After graduating from Dartmouth College in 1982, he joined private equity firm Blackstone Group, rising quickly to become a partner before turning 30. In 1995, he co-founded Evercore and moved to Los Angeles in 2000. He was nearly killed in a 2007 biking accident that broke his neck, and the next year he left Evercore a wealthy man. He became the city’s first jobs czar in charge of economic development efforts in 2010.
He got his new gig with the recommendation of Hartenstein, now Tribune Publishing’s nonexecutive chairman, whom he has known for years.
Beutner said his first few weeks on the job include a combination of meetings with government and business leaders and advertisers as well as correspondence with Times staff around the world and refereeing internal disputes.
“The challenge in a new setting like this is to not get so captivated by the fire hose that you drown,” he said. “It’s been a learning experience.”
Under the terms of his three-year contract outlined in a filing with the Securities Exchange Commission, Beutner takes home a base salary of $675,000 and can earn a cash bonus equal to that salary, though the benchmarks for earning that bonus were not disclosed. He has been granted options to buy 69,000 shares of Tribune Publishing stock at $19.20 (shares were trading last week at around $22) and was awarded an additional 17,500 shares in restricted stock. Both grants will vest over the next four years.
Beutner said he’s focusing on developing new digital initiatives based on what has worked for the Times and other news organizations, though he didn’t give any specifics.
Before Beutner, the Times had already been trying to adapt to the digital world with a range of initiatives that include YouTube videos and a division called Brand Publishing, which produces content for brands that is intended to resemble editorial content. The paper also revamped its website earlier this year with a format that is more conducive to mobile scrolling.
Since Beutner’s hiring, the Times has also announced it has reached a deal to distribute L.A. Times documentary movies on DirecTV’s Audience Network channel.
The biggest challenge for Beutner – along with the rest of the publishing industry – is well known: replacing lucrative print advertising dollars with digital revenue that flows in nickels and dimes.
The Times and its parent company have been profitable, however the margins are thin. In the second quarter, Tribune Publishing reported net income of $15.2 million, down 31 percent compared with the same period a year earlier. Revenue dropped 4 percent to $430 million. That’s a net margin of 3.5 percent.
What’s more, the newspaper holding company was saddled with $350 million in debt as part of the spin-off. Of that, $275 million was paid out as a dividend to shareholders of Tribune Media Co., which now holds the more profitable TV station assets of the former company.
Given the decline in the publishing business, Beutner said the paper’s investments will come from “redeploying resources,” although he’s hoping to avoid making widespread cuts.

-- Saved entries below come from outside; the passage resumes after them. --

Sr2PtAuIn12 (I4/mmm)

This crystal was modelled from SrPtAl6 (P4/mmm) by replacing 50% of the Pt by Au in an ordered pattern, then replacing Al by In.

r2SCAN: meta-GGA DFT (our DFT code), gave the structure
HSE06: hybrid DFT (our DFT code), relaxed for itself
PBEsol: plane-wave DFT (our DFT code), relaxed for itself

Computing times, on virtual CPUs of a shared AMD EPYC server
Method | k-points | One run
r2SCAN (our DFT code) | 5×5×5 | 1.9 min on 1 CPU
PBEsol (our DFT code) | 5×5×5 | 67 s on 1 CPU
mBEEF (VASP) | 5×5×5 | not given
r2SCAN+SOC (our DFT code) | 5×5×5 | 2.3 min on 6 CPUs
HSE06 (our DFT code) | 5×5×5 | 2.6 min on 16 CPUs
HSE03 (our DFT code) | 5×5×5 | 2.6 min on 16 CPUs
One run is the wall time to compute the 16-atom cell from scratch, at fixed geometry with those k-points, plus any analysis of its bands, orbitals and charges, which differs between methods.

r2SCAN: This metal's shear constants change too much with the k-mesh or smearing to give. HSE06 tends to make a metal's bands too wide and its moments too large, so a GGA is often nearer to measurement. The density of states is a broadened average over interpolated bands, and can be 20% or more from the value at the Fermi level itself.

The crystal is tetragonal (I4/mmm). Its primitive cell in POSCAR format:
Sr2PtAuIn12
1.0
-4.7861 4.7861 0
-4.7861 -4.7861 0
4.7861 0 9.2113
In Sr Au Pt
12 2 1 1
Direct
0.075 0.575 0.1499
0.575 0.075 0.1499
0.425 0.925 0.8501
0.925 0.425 0.8501
0.4223 0.9116 0.3339
0.9116 0.4223 0.3339
0.5884 0.0777 0.6661
0.0777 0.5884 0.6661
0.9116 0.9116 0.3339
0.4223 0.4223 0.3339
0.0777 0.0777 0.6661
0.5884 0.5884 0.6661
0.004 0.004 0.008
0.496 0.496 0.992
0.25 0.25 0.5
0.75 0.75 0.5

At 0 K, PBEsol finds no imaginary vibration at the zone centre, though the machine-learned potential PET-OMAD-S finds a vibration that is very soft or unstable.

Property | r2SCAN | HSE06 | PBEsol
Formation energy (eV/atom) | −0.420 | −0.378 | −0.326
Volume per atom (Å³) | 26.38 | 26.48 | 25.79
Bulk modulus (GPa) | 54 | 51 | 54
Density of states within 0.4 eV of E_F (states/eV per atom) | 0.30 | 0.28 | 0.32

It has no band gap in r2SCAN, and the states at the Fermi level are mainly In p and In s. It has none in HSE06 or HSE03 either.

“It’s about redeploying resources to be successful in a digital era,” he said. “Cuts are a draconian way to go about business.”
Although he wouldn’t specify what exactly might be redeployed to where, he left the impression that the digital products would continue to get resources.
Luckily for the Times, many digital innovations, including promoting stories and driving Internet traffic on social media, come at minimal cost.
Still, Tribune Publishing has sought to make cuts where it can. The Times recently asked readers if they would be amenable to a smaller-format paper, which would be cheaper to produce, although Beutner said that idea is no longer on the table.
And last month, a vote to decertify the union representing press workers at the paper’s plant near Olympic Boulevard in downtown Los Angeles, which could have cut labor costs, failed. The members elected to keep the union by a vote of 44-36. Still, the turnout shows just how few employees are left. There are about 100 press room employees now, down from 700 in the Times’ heyday, according to a union official.